(Exercise description):
Somewhere below is a line with "Ge 6.042 0.911 -4.708" and, later, a line with "Ge 5.965 0.973 -8.467"; repeat those two lines and all the lines between them, exactly as they are.

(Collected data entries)
__________________________________________________

Relaxed structures: ScGe

In ScGe, one Ge atom in 14 was replaced by Al, As or Sn. All runs used one cell of 28 atoms, in which the atoms and the lattice relaxed.

ScGe (C2/c), relaxed in r2SCAN:
{"group": "C2/c", "cell": {"a": 4.012, "b": 10.086, "c": 3.767, "beta": 90.02}, "sites": [["Ge", "4e", 0, 0.4102, 0.25], ["Sc", "4e", 0, 0.1365, 0.25]]}

ScGe (C2/c), relaxed in PBEsol:
{"group": "C2/c", "cell": {"a": 3.976, "b": 10.002, "c": 3.735, "beta": 90.01}, "sites": [["Ge", "4e", 0, 0.4102, 0.25], ["Sc", "4e", 0, 0.1365, 0.25]]}

Al substituting for Ge in ScGe (C2/c), 1 in 14, relaxed in r2SCAN:
28
Lattice="6.0436 5.0502 -3.7698 6.0436 -5.0502 -3.7698 -8.0591 0 -3.7712" pbc="T T T"
Sc -0.002 -1.379 -8.494
Sc 4.004 -1.388 -8.456
Ge 2.012 0.896 -8.482
Ge 6.045 0.878 -8.504
Sc -2.031 -3.666 -6.595
Sc 2.03 -3.666 -6.602
Ge -2.007 -0.911 -6.607
Ge 2.006 -0.911 -6.589
Ge 6.042 -0.901 -6.61
Ge 10.081 -0.897 -6.594
Sc -0.001 1.359 -6.598
Sc 4.033 1.378 -6.591
Sc 8.048 1.388 -6.583
Al -0.001 4.212 -6.598
Ge 4.029 -4.149 -4.713
Sc -4.006 -1.388 -4.741
Sc 0.001 -1.379 -4.703
Sc 4.029 -1.376 -4.713
Ge -6.047 0.878 -4.693
Ge -2.014 0.896 -4.715
Ge 2.016 0.911 -4.717
Ge 6.042 0.911 -4.708
Sc 2.037 3.669 -4.692
Sc 6.021 3.669 -4.733
Ge -2.023 -0.897 -2.832
Ge 2.016 -0.901 -2.815
Sc 0.01 1.388 -2.842
Sc 4.025 1.378 -2.834

Al substituting for Ge in ScGe (C2/c), 1 in 14, relaxed in PBEsol:
28
Lattice="5.9889 5.0087 -3.7398 5.9889 -5.0087 -3.7398 -7.9857 0 -3.7406" pbc="T T T"
Sc 0.001 -1.368 -8.427
Sc 3.968 -1.375 -8.384
Ge 1.995 0.891 -8.413
Ge 5.991 0.874 -8.435
Ge -1.988 -0.902 -6.555
Ge 5.988 -0.893 -6.555
Sc -2.01 -3.635 -6.542
Sc 2.01 -3.635 -6.549
Ge 1.987 -0.902 -6.536
Ge 9.995 -0.891 -6.54
Sc 0 1.339 -6.545
Sc 3.998 1.367 -6.54
Sc 7.975 1.376 -6.533
Al 0 4.158 -6.545
Ge 3.992 -4.112 -4.675
Sc -3.969 -1.375 -4.707
Sc -0.001 -1.368 -4.664
Sc 3.992 -1.364 -4.675
Ge -5.992 0.874 -4.656
Ge -1.996 0.891 -4.678
Ge 1.998 0.904 -4.68
Ge 5.987 0.904 -4.67
Sc 5.965 3.64 -4.701
Sc 2.02 3.64 -4.649
Ge -2.01 -0.891 -2.81
Ge 1.997 -0.893 -2.795
Sc 0.01 1.376 -2.817
Sc 3.987 1.367 -2.81

As substituting for Ge in ScGe (C2/c), 1 in 14, relaxed in r2SCAN:
28
Lattice="5.9677 5.0543 -3.7921 5.9677 -5.0543 -3.7921 -7.9573 0 -3.7928" pbc="T T T"
Sc 0.002 -1.37 -8.536
Sc 4 -1.378 -8.547
Ge 1.999 0.91 -8.541
Ge 5.965 0.973 -8.467
Sc -1.952 -3.694 -6.641
Sc 1.952 -3.694 -6.632
Ge -1.999 -0.922 -6.63
Ge 1.998 -0.922 -6.644
Ge 5.965 -0.902 -6.631
Ge 9.952 -0.904 -6.646
Sc 0 1.338 -6.637
Sc 3.972 1.387 -6.631
Sc 7.963 1.385 -6.637
As 0 4.032 -6.637
Ge -5.966 0.973 -4.806
Sc 1.963 3.68 -4.754
Ge 3.978 -4.141 -4.74
Sc -4 -1.378 -4.726
Sc -0.003 -1.37 -4.737
Sc 3.978 -1.383 -4.74
Ge -2 0.91 -4.732
Ge 1.99 0.912 -4.746
Ge 5.966 0.912 -4.735
Sc 5.994 3.68 -4.727
Ge -1.995 -0.904 -2.834
Ge 1.992 -0.902 -2.849
Sc -0.006 1.385 -2.843
Sc 3.985 1.387 -2.85

As substituting for Ge in ScGe (C2/c), 1 in 14, relaxed in PBEsol:
28
Lattice="5.9211 5.007 -3.754 5.9211 -5.007 -3.754 -7.8948 0 -3.754" pbc="T T T"
Sc 3.966 -1.366 -8.46
Ge 1.982 0.9 -8.453
Sc 0.002 -1.36 -8.447
Ge 5.919 0.951 -8.393
Sc -1.945 -3.656 -6.573
Sc 1.945 -3.656 -6.566
Ge -1.982 -0.909 -6.564
Ge 1.982 -0.909 -6.575
Ge 5.919 -0.896 -6.564
Ge 9.871 -0.898 -6.577
Sc 0 1.341 -6.57
Sc 3.94 1.374 -6.564
Sc 7.902 1.37 -6.569
As 0 4.027 -6.57
Ge 3.947 -4.104 -4.693
Sc -3.966 -1.366 -4.679
Sc -0.002 -1.36 -4.692
Sc 3.947 -1.371 -4.693
Ge -1.982 0.9 -4.686
Ge 1.974 0.901 -4.695
Ge 5.921 0.901 -4.69
Ge -5.919 0.951 -4.746
Sc 1.952 3.643 -4.704
Sc 5.943 3.643 -4.681
Ge -1.976 -0.898 -2.808
Ge 1.975 -0.896 -2.821
Sc -0.007 1.37 -2.816
Sc 3.954 1.374 -2.821

Sn substituting for Ge in ScGe (C2/c), 1 in 14, relaxed in r2SCAN:
28
Lattice="6.0424 5.0741 -3.7939 6.0424 -5.0741 -3.7939 -8.0579 0 -3.7961" pbc="T T T"
Sc 0.01 -1.374 -8.548
Sc 3.975 -1.397 -8.459
Ge 2.02 0.912 -8.532
Ge 6.043 0.955 -8.494
Ge -2.002 -0.92 -6.668
Sc -2.021 -3.678 -6.643
Sc 2.019 -3.678 -6.639
Ge 2 -0.92 -6.615
Ge 6.044 -0.898 -6.636
Ge 10.097 -0.907 -6.621
Sc -0.001 1.278 -6.641
Sc 4.017 1.387 -6.625
Sc 8.067 1.397 -6.623
Sn -0.001 4.115 -6.641
Sc -3.977 -1.397 -4.823
Ge -2.023 0.912 -4.75
Ge -6.045 0.955 -4.788
Sc 5.981 3.685 -4.815
Ge 4.028 -4.159 -4.743
Sc -0.012 -1.374 -4.734
Sc 4.028 -1.385 -4.743
Ge 2.012 0.915 -4.74
Ge 6.044 0.915 -4.746
Sc 2.075 3.685 -4.671
Ge -2.041 -0.907 -2.865
Ge 2.012 -0.898 -2.85
Sc -0.012 1.397 -2.863
Sc 4.038 1.387 -2.861

Sn substituting for Ge in ScGe (C2/c), 1 in 14, relaxed in PBEsol:
28
Lattice="5.9898 5.0303 -3.7608 5.9898 -5.0303 -3.7608 -7.9872 0 -3.762" pbc="T T T"
Sc 0.013 -1.361 -8.473
Ge 2.006 0.902 -8.454
Sc 3.943 -1.386 -8.382
Ge 5.991 0.947 -8.417
Sc -2 -3.645 -6.583
Sc 1.999 -3.645 -6.581
Ge -1.983 -0.909 -6.609
Ge 1.982 -0.909 -6.556
Ge 5.992 -0.891 -6.576
Ge 10.014 -0.898 -6.563
Sc -0.001 1.265 -6.582
Sc 3.984 1.376 -6.564
Sc 7.999 1.384 -6.564
Sn -0.001 4.075 -6.582
Sc -3.944 -1.386 -4.782
Sc 5.93 3.653 -4.775
Ge 3.993 -4.125 -4.701
Sc -0.014 -1.361 -4.691
Sc 3.993 -1.374 -4.701
Ge -5.992 0.947 -4.747
Ge -2.007 0.902 -4.71
Ge 1.994 0.907 -4.698
Ge 5.992 0.907 -4.704
Sc 2.056 3.653 -4.627
Ge -2.028 -0.898 -2.84
Ge 1.994 -0.891 -2.826
Sc -0.013 1.384 -2.839
Sc 4.003 1.376 -2.838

__________________________________________________

(Solution below):
Ge 6.042 0.911 -4.708
Sc 2.037 3.669 -4.692
Sc 6.021 3.669 -4.733
Ge -2.023 -0.897 -2.832
Ge 2.016 -0.901 -2.815
Sc 0.01 1.388 -2.842
Sc 4.025 1.378 -2.834

Al substituting for Ge in ScGe (C2/c), 1 in 14, relaxed in PBEsol:
28
Lattice="5.9889 5.0087 -3.7398 5.9889 -5.0087 -3.7398 -7.9857 0 -3.7406" pbc="T T T"
Sc 0.001 -1.368 -8.427
Sc 3.968 -1.375 -8.384
Ge 1.995 0.891 -8.413
Ge 5.991 0.874 -8.435
Ge -1.988 -0.902 -6.555
Ge 5.988 -0.893 -6.555
Sc -2.01 -3.635 -6.542
Sc 2.01 -3.635 -6.549
Ge 1.987 -0.902 -6.536
Ge 9.995 -0.891 -6.54
Sc 0 1.339 -6.545
Sc 3.998 1.367 -6.54
Sc 7.975 1.376 -6.533
Al 0 4.158 -6.545
Ge 3.992 -4.112 -4.675
Sc -3.969 -1.375 -4.707
Sc -0.001 -1.368 -4.664
Sc 3.992 -1.364 -4.675
Ge -5.992 0.874 -4.656
Ge -1.996 0.891 -4.678
Ge 1.998 0.904 -4.68
Ge 5.987 0.904 -4.67
Sc 5.965 3.64 -4.701
Sc 2.02 3.64 -4.649
Ge -2.01 -0.891 -2.81
Ge 1.997 -0.893 -2.795
Sc 0.01 1.376 -2.817
Sc 3.987 1.367 -2.81

As substituting for Ge in ScGe (C2/c), 1 in 14, relaxed in r2SCAN:
28
Lattice="5.9677 5.0543 -3.7921 5.9677 -5.0543 -3.7921 -7.9573 0 -3.7928" pbc="T T T"
Sc 0.002 -1.37 -8.536
Sc 4 -1.378 -8.547
Ge 1.999 0.91 -8.541
Ge 5.965 0.973 -8.467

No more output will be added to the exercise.